The plaintiff advanced claims in negligence and breach of duty, including breach of statutory duty.

The Supreme Court found that the claim in negligence was “misconceived”: there could never have been a liability in negligence because a plaintiff cannot obtain damages in negligence for mental distress that falls short of a psychiatric injury. 

The claim for breach of duty was superfluous.

In reality, the claim was for non-material damage under a distinct statutory cause of action provided by section 117 of the Data Protection Act 2018, which allows for compensation arising from a breach of data protection law. As such, the claim fell outside the personal injuries regime.

Responsibility of plaintiffs and their legal advisers

The Court emphasised that it is the responsibility of plaintiffs and their legal advisers to clearly plead the type of loss for which they seek compensation and the precise legal basis on which they do so. Where a claim is brought solely under section 117 of the 2018 Act, it should be pleaded as such, rather than framed as a negligence or breach of duty action.

Key insights

  • Section 117-only claims for distress, anxiety, or upset caused by a data breach do not require Injuries Resolution Board authorisation.
  • Awards for these claims will be very modest.
  • Claims involving recognised psychiatric injuries do require Injuries Resolution Board authorisation.
  • Plaintiffs must clearly identify the basis of the claim in the pleadings.

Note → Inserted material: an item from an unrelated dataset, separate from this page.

DFT results

With hybrid DFT (HSE06), we obtain for TiGe2O6 [#15] an electronic permittivity of 3.48, a refractive index of 1.87, a birefringence of 0.089, a reflectance below the gap of 0.091 and an electronic polarisability of 12.5 Å³ per formula unit. With hybrid DFT (HSE06), we obtain for Sr4OBr6 [#186] an electronic permittivity of 3.27, a refractive index of 1.81, a birefringence of 0.006, a reflectance below the gap of 0.083 and an electronic polarisability of 32.4 Å³ per formula unit. Calculations on ReNCl4 [#79] with r2SCAN+rVV10 yield a mean phonon frequency (Re) of 160 cm-1, a mean phonon frequency (N) of 582 cm-1 and a mean phonon frequency (Cl) of 196 cm-1. With r2SCAN + spin-orbit coupling, we obtain for As2SeS2 [#14] (remark: The undoped crystal's own electrons and holes change the coefficient by 10 μV/K or more up to 10¹⁸ per cm³ at 900 K, and the second set's often at heavier doping and lower temperature too. Those values hang on the gap, and on giving electrons and holes the same relaxation time. r2SCAN usually makes a gap too narrow. HSE06 gives these bands a gap of 1.80 eV) a undoped Seebeck coefficient with scattering by density of states (600 K) of -819 μV/K and a undoped Seebeck coefficient with scattering by density of states (900 K) of -624 μV/K. Calculations on RuGa2 [#70] with DFT (r2SCAN) yield a rms displacement at 298 K (Ru, a) of 0.059 Å, a rms displacement at 298 K (Ru, b) of 0.058 Å, a rms displacement at 298 K (Ru, c) of 0.053 Å, a rms displacement at 298 K (Ga, a) of 0.072 Å, a rms displacement at 298 K (Ga, b) of 0.079 Å and a rms displacement at 298 K (Ga, c) of 0.065 Å. Experimentally, Mn5Si3 (P63/mcm) has a thermal conductivity of 6.69 W/(m K) (293 K). Calculations on D8₈ Mn5Si3 (300 K) with DFT (r2SCAN) (remark: metallic, and in good metals electrons carry most of the heat; the lattice part leaves out scattering by electrons, so may be too high) yield a lattice thermal conductivity of 8.5 W/(m K), an isotopically pure lattice thermal conductivity of 8.6 W/(m K), a lattice thermal conductivity in 100 nm grains of 6.1 W/(m K), a lattice thermal diffusivity of 3.0 mm²/s, an isochoric heat capacity of 2.87 MJ/(m³ K) and a heat capacity weighted anharmonic linewidth percent of frequency of 1.0. With r2SCAN+U, we obtain for Mn3CrO6 [#148] (300 K) a lattice thermal conductivity of 7.4 W/(m K), an isotopically pure lattice thermal conductivity of 7.4 W/(m K), a lattice thermal conductivity in 100 nm grains of 4.4 W/(m K), a lattice thermal diffusivity of 2.4 mm²/s, an isochoric heat capacity of 3.06 MJ/(m³ K) and a heat capacity weighted anharmonic linewidth percent of frequency of 1.8. With DFT (r2SCAN), we obtain for PdBe5 [F-43m] a mean phonon frequency (Pd) of 164 cm-1 and a mean phonon frequency (Be) of 503 cm-1. Calculations on electrons in β-V2O5 with HSE06 + spin-orbit coupling yield a Seebeck coefficient at 600 K (doping 1e+18 per cm³) of -669 μV/K, a Seebeck coefficient at 600 K (doping 1e+19 per cm³) of -471 μV/K, a Seebeck coefficient at 600 K (doping 1e+20 per cm³) of -276 μV/K and a Seebeck coefficient at 600 K (doping 1e+21 per cm³) of -108 μV/K. Calculations on Heusler Co2MnSi [Fm-3m] with DFT (r2SCAN) yield a mean linear thermal expansion (100 K) of 3.4 ppm/K, a mean linear thermal expansion (200 K) of 7.0 ppm/K, a mean linear thermal expansion (300 K) of 8.2 ppm/K, a mean linear thermal expansion (400 K) of 8.8 ppm/K, a mean linear thermal expansion (500 K) of 9.0 ppm/K and a mean linear thermal expansion (700 K) of 9.3 ppm/K. With DFT (r2SCAN), we obtain for BaSeO4 [#62] an electronic permittivity of 2.93, a refractive index of 1.71, a birefringence of 0.022, a reflectance below the gap of 0.069, an electronic polarisability of 8.89 Å³ per formula unit and a highest polar longitudinal frequency of 948 cm-1. With DFT (r2SCAN), we obtain for Ga3O3(AsO4) [R3m] a largest longitudinal e of 0.73 C/m², a largest longitudinal d of 3.9 pC/N, a largest shear d of 7.4 pC/N, a size of hydrostatic d of 2.7 pC/N, a largest longitudinal g of 42.2 mV m/N and a largest thickness coupling k2 of 2.5 %. As measured, ZnMoO4 (P-1) has a static permittivity of 8.67 (ceramic, microwave frequency). With DFT (r2SCAN), we obtain for alpha-ZnMoO4 a static dielectric constant of 8.5. Calculations on FeRuTe4 [#10] (300 K) with DFT (r2SCAN) yield a cubic forces at classical thermal displacements percent of harmonic of 12, a four phonon percent of heat carrying phonons scattering of 3 and a tunnelling percent of conductivity of 0.00. With DFT (r2SCAN), we obtain for CoAsS [#31] a rms displacement along one axis at 0 K (Co) of 0.035 Å, a rms displacement along one axis at 0 K (As) of 0.035 Å and a rms displacement along one axis at 0 K (S) of 0.042 Å. Calculations on CsGa3S5 [#14] (600 K) with r2SCAN+rVV10 yield a frequency below which heat is carried (50%) of 27 cm-1 and a frequency below which heat is carried (90%) of 144 cm-1.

Since January 2024, the District Court, with its fixed scale of legal costs, has had jurisdiction to hear data protection claims. The vast majority, if not all, of these non-material damage (or mere distress) claims should now be brought in the District Court. The combined effect of very modest damages and limited legal fees significantly reduces the attractiveness of these actions for both claimants and their legal advisers. This, in turn - and contrary to earlier fears - should limit the exposure for data controllers, processors and their insurers.